Thomas L. Moore
Grinnell College

Journal of Statistics Education Volume 14, Number 1 (2006), www.amstat.org/publications/jse/v14n1/datasets.moore.html

Copyright © 2006 by Thomas L. Moore, all rights reserved. This text may be freely shared among individuals, but it may not be republished in any medium without express written consent from the authors and advance notification of the editor.

Key Words:Controlling for a variable; Non-transitivity of positive correlation; Simpson’s paradox

I selected a simple random sample of 100 movies from the Movie and Video Guide (1996), by Leonard Maltin. My intent was to obtain some basic information on the population of roughly 19,000 movies through a small sample. In exploring the data, I discovered that it exhibited two paradoxes about a three-variable relationship: (1) A non-transitivity paradox for positive correlation, and (2) Simpson’s paradox. Giving concrete examples of these two paradoxes in an introductory course gives to students a sense of the nuances involved in describing associations in observational studies.

## 1. Introduction

For many years, I had asked my students to do projects of their own invention. One such assignment asked them to describe some dataset in a way that answered an interesting question or small set of questions. About 10 years ago, I decided to raise expectations on report writing, so I needed a project of my own to report on so that I could give my students a good model report to see prior to writing their own reports. Subsequently I have been able to use former student reports as models, but the dataset I chose for my project has turned into a dataset that I continue to use in my teaching because of the interesting and unexpected patterns I found in the data and because the context of the data is both interesting and understandable to my students.

The Movie and Video Guide by Leonard Maltin is an annual ratings guide to movies. While not all films ever made are in Maltin’s Guide, it does contain a very large number of movies covering the history of cinema. In this article, I discuss a dataset collected from the 1996 edition, which contained ratings on about 19,000 films.

I used Minitab to generate a simple random sample of 100 titles from the book. I recorded 5 variables on each movie sampled: The year the movie was released (Year), the running time of the movie in minutes (Length), the number of cast members listed (Cast), the rating that Maltin gave the movie on a rising scale of 1, 1.5, 2, ..., 4 (Rating), and the number of lines of description for the movie in the Guide (Description).
....
PROBLEM DESCRIPTION |
List the five variables that were recorded on each sampled movie, according to the article on the movie dataset. Use the short names given in parentheses.

INPUT DATA |
....
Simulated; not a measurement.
{"formula": "Hg2PaBr4", "space_group": "C2/m", "property": "relaxed structure and formation energy", "method": {"name": "r²SCAN+rVV10", "program": "dft", "known_error": "On compounds of Pa to Cm in our tests, with or without rVV10, it missed over 50 measured formation enthalpies by 0.07 to 0.08 eV per atom and 147 volumes by 2.2% on average. Its competing phases and elements may have used any of our builds. Put on one zero, their energies agreed within 0.13 meV per atom in nine of ten, but about one magnetic run in fifty ended in another state."}, "notes": ["The values with spin–orbit coupling rest on a further run, with no atom moved and the spins started along c. All the others leave it out. With Pa to Cm we haven't tested the coupling's effect on the formation energy against measurement, and it can differ much between functionals and between programs.", "The hull is built from a list of measured and predicted phases of these elements, in the same method. Most of those were relaxed by a learned potential and then loosely by DFT, which in a few left the potential's cell as it was.", "In our tests the cohesive energies of Th to Cm missed by up to 1 eV per atom.", "A label such as Br1 counts that element's sites, in the structure's order.", "Our list of phases has no other structure of this formula, so none was compared.", "Few compounds of Pa have been made, so a missing competing phase is likelier than usual.", "A partly filled 5f shell has several states in r²SCAN, and a calculation can end in one that is up to 0.1 eV per atom above the lowest, with another gap and another ranking of the magnetic orders.", "The moments on protactinium are the spins alone, without the orbital moment, which opposes the spin and is usually as large or larger. The real moments on protactinium, and their order, may be quite different, or they may vanish.", "Protactinium has no stable isotope, so this crystal is radioactive.", "Its gap is called direct or indirect in the zone of the magnetic cell, which is twice as large as the crystal's primitive cell and folds its bands. r²SCAN puts the filled 5f levels of protactinium too high and the empty ones too low, so the real gap may be much wider than r²SCAN's, as it was by 1.5 to 2 eV in our tests of three dioxides.", "r²SCAN+rVV10 can choose the wrong magnetic order, or give one to a crystal that really has none."], "values": {"formation_energy_eV_per_atom": -1.07, "energy_above_hull_meV_per_atom": 135, "cohesive_energy_eV_per_atom": 3.11, "band_gap_eV": 0.71, "gap_is_direct": false, "least_direct_gap_eV": 0.8, "density_g_per_cm3": 6.44, "volume_Å3_per_atom": 35.08, "magnetic_order": "antiferromagnetic", "kind_of_order_is_decided_in_this_method": true, "net_moment_μB_per_formula_unit": 0.0, "formation_energy_with_spin_orbit_eV_per_atom": -1.043, "band_gap_with_spin_orbit_eV": 0.65, "dimensions_of_bonding": 1, "is_polar": false, "nearest_neighbours_Å": {"Pa–Br": 2.7, "Hg–Hg": 3.29}, "neighbours": {"Hg": "2 Hg at 3.29 Å (83° apart)", "Pa": "6 Br (2 at 2.70 and 4 at 2.88 Å) [PaBr₆ octahedron, angles 82 to 98°]", "Br1": "1 Pa at 2.70 Å", "Br2": "2 Pa at 2.88 Å (98° apart)"}, "lowest_mixture_of_other_formulas": [{"formula": "PaBr4", "space_group": "I4_1/a", "share_of_atoms": 0.714, "formation_energy_eV_per_atom": -1.688, "structure_is_by_analogy": true}, {"formula": "Hg", "share_of_atoms": 0.286}], "energy_above_that_mixture_meV_per_atom": 135}, "structure": {"cell": {"a": 18.604, "b": 4.351, "c": 6.142, "beta": 99}, "sites": [["Hg", "4i", 0.2402, 0, 0.2962], ["Pa", "2a", 0, 0, 0], ["Br", "4i", 0.1069, 0, 0.7499], ["Br", "4i", 0.4293, 0, 0.7425]], "relaxed_in": "r²SCAN+rVV10", "before_relaxation": {"source": "a calculated one from the Alexandria database", "space_group": "C2/m", "cell": {"a": 21.107, "b": 4.237, "c": 6.601, "beta": 91.07}, "sites": [["Hg", "4i", 0.2387, 0, 0.2713], ["Pa", "2a", 0, 0, 0], ["Br", "4i", 0.0998, 0, 0.7503], ["Br", "4i", 0.4413, 0, 0.7663]]}}, "notes_on_the_results": {"notes": ["DFT reaches this structure both by itself and after a learned potential has taken the relaxation's first steps. No distortion of lower symmetry was looked for, except any that an order of spins or orbitals brings, so the crystal may be unstable against one.", "Through its 6 Br, Pa shares edges with 2 Pa. That count leaves out Hg.", "The strongest bonds, judged by their lengths, form chains, and the shortest contact between those is Hg–Br at 3.63 Å.", "The formation energy is relative to solid Hg, tetragonal Pa and solid Br₂.", "The PaBr₄ in the mixture lies 4 meV per atom below a measured form, which is in space group I4_1/amd (COD 1527192).", "Spin–orbit coupling changes the gap by at most a third, and on average narrows the direct gaps by under a third of the least one, so the bands are taken not to be inverted by it."]}, "run_times": {"relaxation_and_ground_state": ["The learned potential PET-MAD, first guess at the structure, which DFT may not use (7 atoms): 9 s on 4 vCPUs (AMD EPYC).", "r²SCAN+rVV10 single point, 7 runs (7 atoms): from 8 s (48 k-points, light settings) to 29 s (80 k-points, spin-polarised, light settings) on 4 vCPUs (Intel Xeon), summing to 2.3 min.", "r²SCAN+rVV10 single point, 11 runs (spin-polarised): from 7 s (7 atoms, 160 k-points) to 53 s (28 atoms, 20 k-points, light settings) on 16 vCPUs, summing to 3.6 min.", "r²SCAN+rVV10 relaxation, 4 runs (7 atoms, spin-polarised): from 47 s (36 k-points, 4 steps) to 7.3 min (80 k-points, 27 steps) on 16 vCPUs, summing to 10 min.", "r²SCAN+rVV10 relaxation, 4 runs (spin-polarised): from 2.6 min (14 atoms, 90 k-points, 2 steps) to 42 min (28 atoms, 24 k-points, 17 steps) on 32 vCPUs (Intel Xeon), summing to 71 min.", "r²SCAN+rVV10 relaxation, 9 runs (spin-polarised): from 9 s (7 atoms, 162 k-points, 2 steps) to 3.0 min (28 atoms, 40 k-points, 6 steps) on 16 vCPUs, summing to 9.2 min.", "r²SCAN+rVV10 single point, 7 runs (spin-polarised): from 32 s (7 atoms, 48 k-points, light settings) to 4.2 min (7 atoms, 36 k-points) on 4 vCPUs (Intel Xeon), summing to 11 min.", "r²SCAN+rVV10 single point, 4 runs (spin-polarised): from 17 s (7 atoms, 100 k-points, light settings) to 9.2 min (14 atoms, 90 k-points) on 16 vCPUs (Intel Xeon), summing to 11 min.", "r²SCAN+rVV10 single point (28 atoms, 48 k-points, spin-polarised): 6.5 min on 32 vCPUs (AMD EPYC).", "r²SCAN+rVV10 single point with band energies, 3 runs (14 atoms, spin-polarised): from 32 s (24 k-points, bands at 14 k-points) to 44 s (80 k-points, bands at 170 k-points) on 16 vCPUs (Intel Xeon), summing to 1.9 min.", "r²SCAN+rVV10+SOC single point with band energies, 2 runs (14 atoms, 24 k-points): 45 s (bands at 14 k-points) and 74 s (with a search for the band edges over many further k-points) on 16 vCPUs.", "Together these used 52 vCPU-hours."]}}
....
ANSWER FOR THE TASK |
- Year
- Length
- Cast
- Rating
- Description